Linton Wells II, the chief information officer at the Defense Department, said net-centric principles were becoming "the center of gravity" for war planners.
"The tenets are broadly accepted throughout the Defense Department," said Mr. Wells, who directs the Office of Networks and Information Integration. "Senior leadership can articulate them. We still have a way to go in terms of why we should spend X billion dollars on a certain program. In the fight between widgets and digits, widgets tend to win."
He said $24 billion would be spent in the next five years to build new war net connections. "No doubt these are expensive," Mr. Wells said. "Technology developments always are."
Advocates acknowledge that weaving American military and intelligence services into a unified system is a huge challenge.
The military is filled with "tribal representatives behind tribal workstations interpreting tribal hieroglyphics," in the words of Gen. John Jumper, the Air Force chief of staff. "What if the machines talked to each other?" he asked.
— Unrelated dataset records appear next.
Calculated properties

ordered NbS₁.₅Se₀.₅ (space group #156), (0001) plane strained biaxially by -2%; LDA; DOS within ~0.2 eV of EF 0.862 states/eV per atom
PtCrO₃ (space group #148); PBE+U; a 5.274 Å; c 14.10 Å
Cs2Cd3As2Se (space group P6/mmm); PET-OMat-S+D3(BJ) (machine-learned potential) (remark: doubtful: the cell is unstable against strain in DFT); elastic stiffness c11 15.97 GPa; elastic stiffness c12 19.84 GPa; elastic stiffness c13 10.45 GPa; elastic stiffness c33 25.38 GPa; elastic stiffness c44 16.68 GPa
MnZnOS (space group #156); PBE+U; electron band mass 0.16 mₑ
PbRu₂SnO₆ (space group #123); MACE-MPA-0 (machine-learned potential); elastic stiffness c44 50.23 GPa
4H-SiC, at p = 15 GPa; CHGNet 0.3.0 (machine-learned potential); average volume per atom 9.8 Å³ per atom; vs experimental value: SiC (R3m) at ambient pressure: volume 10.34 Å³/atom (diffraction)
MgPd₃ (space group #65), under uniaxial strain of -1.2% in the [001] direction; vdW-DF-C09 (remark: doubtful: the average over energy may be far from the value at the Fermi level itself, and can even change the other way); DOS within ~0.2 eV of EF 0.672 states/eV per atom; average electron speed at the Fermi level 4.231 10⁵ m/s
K₃ScCl₆ (space group #225); LDA; average volume per atom 27.9 Å³ per atom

With DFT (PBE), we obtain for TaNb3As2Bi2 (Pmm2) a volume per atom of 21 Å³ per atom.
Calculations on SnTiCu (P6_3mc) with DFT (PBE) yield a volume per atom of 17 Å³ per atom.
Calculations on BaSnO3 (R-3) with DFT (PBEsol) yield a ρ_calc of 6.236 g cm⁻³, an avg. NN distance r_NN of 2.185 Å, a lattice parameter a of 5.708 Å, a lattice parameter c of 17.21 Å and a mean distance d_avg of the 6 nearest atoms from the Ba site of 2.710 Å. In experiments on BaSnO3 (cubic, Pm-3m), the density is 7.24 g/cm³ (298 K).
Calculations on TiZrSr2O6 (P4/mmm) with MACE-MPA-0 (machine-learned potential) yield a B_0 of 161 GPa.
HSE06 run on orthorhombic ordered YGa2Sc0.5Al0.5N4 [Amm2, No. 38], -3% uniaxial deformation along [001], cell otherwise fixed finished: computed electronic band gap = 2.78 eV
HSE06 run on monoclinic GaBr2 [C2/m, No. 12] finished: computed Eg (direct) = 3.511 eV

Calculated properties

crystal; space group; theory; remark; enthalpy of mixing ΔH_mix from the Imm2 end members Ga4AlP4Sb and Ga4AlN4Sb [meV per atom]
monoclinic Ga4AlPN3Sb; No. 8; DFT-LDA; doubtful: it includes the strain energy of another functional's geometry; 87.44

DFT results

- monoclinic divanadium trioxide [C2/c]: r2SCAN+U elastic constant C11 390 GPa, elastic constant C12 134 GPa, elastic constant C13 171 GPa, elastic constant C22 317 GPa, elastic constant C23 153 GPa, elastic constant C33 338 GPa
- orthorhombic BaGa₄O₇ [Pmn2₁]: r²SCAN elastic constant C44 30.3 GPa, elastic constant C55 33.6 GPa, elastic constant C66 18.7 GPa
- RhVO4 [Pnc2]: r²SCAN elastic constant C11 439 GPa, elastic constant C12 184 GPa, elastic constant C13 173 GPa, elastic constant C22 273 GPa, elastic constant C23 158 GPa, elastic constant C33 277 GPa
- EuIrSn2 [Cmcm]: r²SCAN elastic constant C11 160 GPa, elastic constant C12 46.2 GPa, elastic constant C13 91.2 GPa, elastic constant C22 103 GPa, elastic constant C23 38.6 GPa, elastic constant C33 126 GPa
- monoclinic AgAl₅Se₈ [C2]: r²SCAN elastic constant C46 0.1 GPa
- orthorhombic Ag₇Zn₃Ga₂ [Fmmm]: r²SCAN elastic constant C44 34.5 GPa, elastic constant C55 6.5 GPa, elastic constant C66 31.8 GPa
- monoclinic lanthanum fluoride molybdate [C2/m]: r²SCAN elastic constant C44 9.0 GPa, elastic constant C55 22.5 GPa, elastic constant C66 4.5 GPa, elastic constant C15 12.5 GPa, elastic constant C25 -2.6 GPa, elastic constant C35 1.4 GPa
- monoclinic Hf₃Te₄ [C2/m]: r2SCAN+rVV10 elastic constant C44 52.1 GPa, elastic constant C55 32.1 GPa, elastic constant C66 45.8 GPa, elastic constant C15 -13.4 GPa, elastic constant C25 14.0 GPa, elastic constant C35 14.7 GPa
- hexagonal VNiAs [P6̄2m]: r²SCAN elastic constant C11 255 GPa, elastic constant C12 101 GPa, elastic constant C13 113 GPa, elastic constant C33 240 GPa, elastic constant C44 84.4 GPa
- Hf3Pd2Al4 [C2/m]: r²SCAN elastic constant C44 75.9 GPa, elastic constant C55 59.6 GPa, elastic constant C66 76.4 GPa, elastic constant C15 -10.3 GPa, elastic constant C25 -0.9 GPa, elastic constant C35 -11.6 GPa
- monoclinic KC₃O₄N₃ [C2/m]: r²SCAN elastic constant C44 3.7 GPa, elastic constant C55 11.2 GPa, elastic constant C66 8.6 GPa, elastic constant C15 -14.8 GPa, elastic constant C25 -3.9 GPa, elastic constant C35 -5.5 GPa
- tetragonal Ni₆IrCu [P4/mmm]: r²SCAN elastic constant C11 307 GPa, elastic constant C12 173 GPa, elastic constant C13 183 GPa, elastic constant C33 297 GPa, elastic constant C44 146 GPa, elastic constant C66 137 GPa
- ZrNbSnC [P-3m1]: r²SCAN elastic constant C11 231 GPa, elastic constant C12 70.9 GPa, elastic constant C13 115 GPa, elastic constant C33 262 GPa, elastic constant C44 107 GPa, elastic constant C14 -1.1 GPa
- monoclinic elemental bismuth [C2/m]: r2SCAN+rVV10 elastic constant C46 0.7 GPa
- monoclinic rubidium cobalticyanide [P2₁/c]: r²SCAN elastic constant C46 -0.4 GPa
- monoclinic KCu₃Se₂ [C2/m]: r²SCAN elastic constant C46 8.3 GPa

That is the vision of the new web: war machines with a common language for all military forces, instantly emitting encyclopedias of lethal information against all enemies.
To realize this vision, the military must solve a persistent problem. It all boils down to bandwidth.
Bandwidth measures how much data can flow between electronic devices. Too little for civilians means a Web page takes forever to load. Too little for soldiers means the war net will not work.
The bandwidth requirements seem bottomless. The military will need 40 or 50 times what it used at the height of the Iraq war last year, a Rand Corporation study estimates - enough to give front-line soldiers bandwidth equal to downloading three feature-length movies a second.
The Congressional Research Service said the Army, despite plans to spend $20 billion on the problem, may wind up with a tenth of the bandwidth it needs. The Army, in its "lessons learned" report from Iraq, published in May, said "there will probably never be enough resources to establish a complete and functioning network of communications, sensors, and systems everywhere in the world."
The bottleneck is already great. In Iraq, front-line commanders and troops fight frequent software freezes. "To make net-centric warfare a reality," said Tony Montemarano, the Defense Information Security Agency's bandwidth expansion chief, "we will have to precipitously enhance bandwidth."
The military must also change its own culture.
For decades, the Army, Navy, Air Force and Marines have built separate weapons, radios, frequencies and traditions. They guard their "rice bowls" - their turf - from rival services.
But Mr. Rumsfeld's vision depends on interoperability: warfare using all four services in joint operations.
In a net-centric world, "you would not have a Army, Navy, Air Force and Marines," but a unified force, said William Owens, a former vice chairman of the Joint Chiefs of Staff.
For the Pentagon's visionaries, Mr. Montemarano said, "the single biggest obstacle is a cultural one.''
"Breaking these rice bowls - that's a huge job."